The ParalympicsGB swimmers claimed a total of 7 medals and two world records on the opening day of competition at the Rio 2016 Paralympic Games, including two gold.
It was double success for ParalympicsGB in the women’s 100m backstroke S14 as Bethany Firth defended her Paralympic title ahead of teammate Jessica-Jane Applegate in third.
County Down's Firth lowered the world record she had set in the day’s earlier heats to touch the wall first in 1:04.05.
Firth said: “I’m so chuffed about that, I could not have done it without the support back home, they’ve all been behind me. It’s not just my medal, it’s theirs as well.
“I’m quite a determined person, after breaking my wrist last year I had to come and watch the girls compete and that was hard to watch. But you can do whatever you put your mind to and I came back.“We have a great team here and we’re all pushing each other on, we’ve already got two gold medals and I’m sure there’s more to come.”
Great Yarmouth's Applegate was third in 1:08.67 with Dutch swimmer Marlou van der Kulk splitting the British duo in second.
Earlier in the evening Ollie Hynd won the men’s 400m freestyle S8 final to clinch ParalympicsGB’s first swimming gold of Rio 2016.
Hynd lowered his own world record to touch home first in 4:21.89 and upgrade on the silver he won in London 2012.
Nova Centurion swimmer Hynd said: “I don’t think there has been a day where I have not thought about London and how disappointed I was not to get the gold so it makes it all worth it now.
“I’m so happy with the time, I wanted to go under 4:20 if I’m honest but a world record, I’m happy with that.“I’ve worked so hard for that, I can’t wait to get on the podium and get my medal.”
Harriet Lee finished second in the 100m breaststroke SB9 final, one place better than the bronze she won at London 2012 to claim the silver medal.
Lee came home in a time of 1:16.87 to finish just over a second behind the Netherlands’ Lisa Kruger.
She said: “I just wanted to get out there. The last four years have been a struggle so to get down to this point and swim that time in that race, I feel so happy.“I have such amazing support back home and Team Lee have been phenomenal.
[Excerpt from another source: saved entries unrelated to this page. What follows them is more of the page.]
crystal & space group & method & result \\
\hline
trigonal SrCd(SO$_{4}$)$_{2}$ & P$\bar{3}$ & ML-r2SCANh & electronic permittivity 2.61 \\
monoclinic Bi$_{2}$MnTiO$_{6}$ & Pm & ML-r2SCAN+U and HSE06 & electronic permittivity 5.17 \\
Ta9NbO25 & I-4 & ML-r²SCAN & electronic permittivity 4.69 \\
Gd(SH)S & R-3m & ML-r2SCAN+rVV10 and HSE06 & electronic permittivity 4.69 \\
triclinic ordered Cs$_{0.2}$Rb$_{0.3}$Na$_{0.5}$BF$_{4}$ & P$\bar{1}$ & ML-r²SCAN & electronic permittivity 1.86 \\
monoclinic SrCr$_{2}$F$_{6}$ & C2/m & ML-HSE06 & electronic permittivity 2.17 \\
monoclinic gallium vanadate & C2/m & ML-r²SCAN & electronic permittivity by r2SCAN 5.14 \\
orthorhombic SrCuO$_{2}$ & - & ML-HSE06 & electronic permittivity 4.14 \\
monoclinic La$_{3}$Si$_{2}$O$_{7}$Cl$_{3}$ & P2$_{1}$ & ML-r²SCAN & electronic permittivity 3.55 \\
monoclinic MgFe$_{2}$Sb$_{2}$O$_{8}$ & Cc & ML-HSE06, on the structure from r2SCAN+U & electronic permittivity in HSE06 3.95 \\
Mg2ZnTe2Se & Cmc21 & ML-r²SCAN & electronic permittivity by r2SCAN 5.43 \\
triclinic NaCaYCdF$_{8}$ & P$\bar{1}$ & ML-r²SCAN & electronic permittivity 2.26 \\
monoclinic RbUO$_{3}$Br & P2$_{1}$/m & ML-HSE06 & electronic permittivity 3.20 \\
orthorhombic Y$_{3}$NS$_{3}$ & Pnma & ML-r²SCAN & electronic permittivity 6.16 \\
SiAg4SnHg2Te4S4 & P-1 & ML-r²SCAN & electronic permittivity by r2SCAN 9.4 \\
hexagonal La$_{3}$BiAu$_{12}$O$_{24}$ & P6$_{3}$mc & ML-HSE06, on the structure from r2SCAN & electronic permittivity in HSE06 5.31 \\
MgHfSe3 & Fddd & ML-HSE06, on the structure from r2SCAN & electronic permittivity 7.47 \\
rhombohedral NaCeS$_{2}$ & R$\bar{3}$m & ML-r²SCAN & electronic permittivity by r2SCAN 4.89 \\
tetragonal Y$_{2}$In$_{2}$SnS$_{7}$ & I4mm & ML-r²SCAN & electronic permittivity by r2SCAN 8.3 \\
monoclinic Y$_{2}$AgSbO$_{6}$ & P2$_{1}$/c & ML-HSE06 & electronic permittivity 3.92 \\
orthorhombic BaAs$_{2}$O$_{6}$ & P2$_{1}$2$_{1}$2$_{1}$ & ML-HSE06 & electronic permittivity 3.06 \\
orthorhombic thallium tungstate & Pnma & ML-HSE06 & electronic permittivity 3.84 \\
monoclinic In$_{2}$SiSe$_{5}$ & P2$_{1}$/c & ML-r²SCAN & electronic permittivity by r2SCAN 6.57 \\
monoclinic Ca$_{2}$CdUO$_{6}$ & P2$_{1}$/c & ML-r²SCAN & electronic permittivity 4.26 \\
Rb3Sc4In3Br9Cl9 & R-3c & ML-HSE06 & electronic permittivity 3.34 \\
monoclinic Ca$_{5}$GeP$_{2}$ & C2 & ML-r²SCAN & electronic permittivity by r2SCAN 10.1 \\
K3Li3U2F13 & Pnma & ML-HSE06 & electronic permittivity 2.28 \\
TlPbAs3S6 & Fdd2 & ML-r2SCAN and r2SCAN+rVV10 & electronic permittivity 7.15 \\
tetragonal La$_{2}$Zn$_{2}$SiO$_{7}$ & P$\bar{4}$2$_{1}$m & ML-HSE06 & electronic permittivity 3.41 \\
tetragonal Ba$_{4}$B$_{6}$O$_{13}$ & I$\bar{4}$2m & ML-HSE06, on the structure from r2SCAN+U & electronic permittivity 2.68 \\
monoclinic GeSeS$_{3}$ & P2$_{1}$/c & ML-HSE06 & electronic permittivity 5.17 \\
rhombohedral K$_{3}$NaSrCl$_{6}$ & R$\bar{3}$c & ML-r2SCAN+U+rVV10 and HSE06 & electronic permittivity 2.41 \\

Compound & Symmetry & System & Theory & Remark & Result \\
\hline
Pd2B on Si(111), with segregated F & - & - & ML-r2SCAN & - & interface energy E$_{int}$ -0.9 J/m^2 \\
NiMnTe$_4$ & P2/m, monoclinic & - & ML-r2SCAN+rVV10 & - & bulk modulus B 39 GPa \\
TaB (tantalum monoboride) & Pnma, orthorhombic & - & ML-r2SCAN & - & free-carrier plasma frequency 4.4 eV \\
Ru$_3$Pd/Al$_2$O$_3$ stack & - & - & ML-r2SCAN & a learned potential made the glass; this method failed a lab check & effective work function of the metal on the dielectric 4.6 eV \\
ZnAlF$_5$ & C2/c, monoclinic & - & ML-r2SCAN+U & - & shear modulus 45 GPa \\
K (110) in contact with rock salt-structured KBr (001) & - & - & ML-r2SCAN+rVV10 & this method failed a lab check & work of separation W$_{sep}$ 0.2 J/m^2 \\
F-43m TmNiSb(110) on P3121 Te(10-10) & - & - & ML-r2SCAN+rVV10 with HSE06 band edges & 4f levels left out & valence band step from Te to TmNiSb 0.0 eV \\
SrLa$_2$Ge$_2$Si & Cmcm, orthorhombic & - & ML-r2SCAN & - & free-carrier plasma frequency 2.2 eV \\
Ni2FeGa & Fm-3m & (111) surface & ML-r2SCAN & - & work function Φ 4.5 eV \\
interface of Ga$_{0.4375}$In$_{0.5625}$P with Ga$_{0.1875}$Al$_{0.8125}$As on In$_{0.4375}$Al$_{0.5625}$As(110) & - & - & ML-HSE06 + SOC & this method failed a lab check & conduction band step from In$_{0.5625}$Ga$_{0.4375}$P to Al$_{0.8125}$Ga$_{0.1875}$As 0.4 eV \\
P21/m MoTe2(001) on R-3m NaTlO2(10-14) & - & - & ML-r2SCAN+rVV10 with HSE06 band edges & this method failed a lab check & E$_c$ − E$_F$ at the interface 0.4 eV \\
monolayer α-In2Se3 (octahedral In down) on RhTe2 & - & - & ML-r2SCAN+rVV10 & - & rigid work of separation 0.3 J/m^2 \\
Ba$_3$SiS$_5$ & Pnma, orthorhombic & P$_{\mathrm{S}}$ & an ML model of the study of a defect (r2SCAN+rVV10, against HSE06's band edges) & further charges may be stable & ΔH$_f$ of the defect at E$_F$ = E$_{VBM}$ + E$_g$/2 in its most favorable growth limit 0.9 eV \\
SbPS$_4$ (antimony thiophosphate) & P-1, triclinic & S$_{\mathrm{i}}$ & ML-r2SCAN+rVV10 with HSE06 band edges & further charges may be stable & charge-state transition level (1+/0) referenced to the VBM 0.5 eV \\
interface of BiGaO$_3$ with SrTi$_{0.75}$Zr$_{0.25}$O$_3$ on SrTiO$_3$(001) & - & - & an ML model of a dielectric-dependent hybrid + SOC & this method failed a lab check & conduction band step from BiGaO$_3$ to SrZr$_{0.25}$Ti$_{0.75}$O$_3$ -0.3 eV \\
Y$_3$V$_5$BiTe$_6$ & Pca2$_1$, orthorhombic & - & ML-r2SCAN, quasi-harmonic to first order & - & mean linear thermal expansion coefficient at 300 K from r2SCAN 12 ppm/K \\
Hf$_3$CoN$_4$(001) surface & Immm, orthorhombic & - & ML-r2SCAN+rVV10 & - & work function Φ 2.8 eV \\
V15SbAs48P16 & C2 & temperature: 300 & ML-r2SCAN+rVV10 & - & isotope-pure κ$_{ph}$ at T = 300 K, averaged over directions (BTE, r2SCAN) 9 W/(m·K) \\
NaPO$_3$ (sodium metaphosphate) & P-1, triclinic & Ca$_{\mathrm{Na}}$, under the most favorable growth conditions for the defect & ML-r2SCAN with HSE06 band edges & further charges may be stable & formation energy with the Fermi level at midgap 0.5 eV \\
BaAgP (0001) covered by MgGeAs$_2$ (100) & - & - & ML-r2SCAN+rVV10 with HSE06 band edges & - & valence band step from BaAgP to MgGeAs$_2$ -0.8 eV \\
La$_4$PTe$_3$ & Cmmm, orthorhombic & - & ML-r2SCAN+rVV10 & - & estimated energy band gap 0.0 eV \\
amorphous Si$_{38}$B$_{27}$W$_{27}$H$_8$ (ρ = 2.615 g/cm³) & - & - & ML-r2SCAN & a learned potential made the glass & static dielectric constant 19 \\
PbS (110) covered by La$_2$Hf$_2$O$_7$ (110) & - & - & ML-r2SCAN+rVV10 with HSE06 band edges & - & valence band step from PbS to La$_2$Hf$_2$O$_7$ -2.5 eV \\
CaHf2O2(PO4)2 & Fdd2 & - & ML-r2SCAN & - & electron band mass 3 mₑ \\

| Compound | Symmetry | System | Functional | WF [eV] |
|---|---|---|---|---|
| CuFrLuS3 (010) | Cmcm | - | ML-r²SCAN+rVV10 | 3.07 |
| BaGaS3ScSnSr (112) | P-4m2 | - | ML-PBEsol | 3.16 |
| Nb2P5 | Pnma | (100) surface | ML-r²SCAN | 4.81 |
| Ga2NiTm (021) | Cmcm | - | ML-PBEsol | 3.67 |
| TiNiAu | I4mm | (001) surface | ML-LDA | 5.15 |
| BaGaO8P2 (10-13) | P-3 | - | ML-r²SCAN | 7.00 |
| In12Y15Zr5 (001) | P-1 | - | ML-r²SCAN | 3.35 |
| Fe3Ga3Ge (001) | Immm | - | ML-r²SCAN | 4.50 |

compound; space group; functional; result
Ca-Ir-Ga compound Ca2IrGa12; P4/mmm, no. 123; ML-r2SCAN; cohesion energy 3.4 eV atom⁻¹
Pt6Ba2GeSb; R-3m, no. 166; ML-r2SCAN; reflectance at a wavelength of 450 nm 49 %
Cs4Li2Hf3Cl18; Fm-3m; ML-r2SCAN+U+rVV10; F_vib including zero-point energy at 1000 K -447 meV per atom
Y-Sc-Ag compound Y2ScAg; P4/mmm, no. 123; ML-r2SCAN; elastic stiffness C66 28 GPa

Estimates, from a fitted model

# ML-estimated highest Γ-point phonon frequency [cm⁻¹]
ReH<sub>4</sub>PO<sub>4</sub>, 2934
CsCa4B2H6N7, 3576
Br2Se, 274
Tm<sub>3</sub>ZrPb (Pm-3m, cubic), 184
BaOsN<sub>2</sub>, 801
K<sub>2</sub>C<sub>2</sub>S<sub>4</sub>, 1257
BaSr(OH)<sub>4</sub>·H<sub>2</sub>O, 3797
K3Sb2Br9, 213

Formula & Method & Remark & Estimated E_gap (excl. tail states) [eV] \\
\hline
S₀.₆₆Te₀.₂₃Ge₀.₁₁ glass & ML-HSE & a learned potential made the glass & 2.10 \\
S₀.₅₄Sb₀.₄₆ glass & ML-HSE & a learned potential made the glass & 2.07 \\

ML estimates:

MnHf2B3 in R-3m, rhombohedral was studied in ML-r2SCAN, where its estimated Eg equals 0.00 eV.
Within ML-PBEsol, ReIr2Si in P1, triclinic is found to have an estimated Eg of 0.00 eV.
Within an ML model of a dielectric-dependent hybrid with spin–orbit coupling, β-(Al0.625Ga0.375)2O3/β-(Al0.375In0.625)2O3 on a (010) β-Ga2O3 substrate (remark: this method failed a lab check) is found to have a CBO (β-Al0.75In1.25O3 relative to β-Al1.25Ga0.75O3) of -1.67 eV.
amorphous As57Ti30Mg13 oxide was studied in ML-r2SCAN (remark: a learned potential made the glass), where its estimated Eg including tail states equals 3.01 eV.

It is not just me, there is a network behind me that have dragged me through some difficult times so it is great to be able to share it with them.”
Stephanie Millward swam her way to a bronze medal in the 400m freestyle S8. Millward, who trains in Manchester, touched the wall third in 4:49.49 behind Australia’s Lakeisha Patterson who won in a world record time of 4:40.33.
The bronze represents Millward’s sixth Paralympic medal after four silvers and a bronze at London 2012.
She said: "Everyone is swimming really well in a really fast pool."It's been exciting because I've got a whole new set of competitors. I've got a few more races and I'm really excited for them."
Andrew Mullen of took to the pool in the final of the men's 200m freestyle S5 and improved on his London 2012 finishing position and claimed a bronze medal in a time of 2:40.65, behind the host nation's Daniel Dias who took gold and Roy Perkins of the USA
Jonathan Fox claimed the third Paralympics medal of his career as he finished second in the men’s 100m backstroke S7 final.
The reigning champion touched the wall in 1:10.78, narrowly behind Ukraine’s Yevheniy Bohodayko who won gold after a tight race to turn the tables on his rival from four years ago.
St Stephens' Fox, who will also be going in the 50m, 100m and 400m freestyle S7 events in Rio said:
“I’m disappointed, I’m shocked but it’s racing, you win and you lose. Unfortunately he beat me today. I just felt the last 25m get the better of me.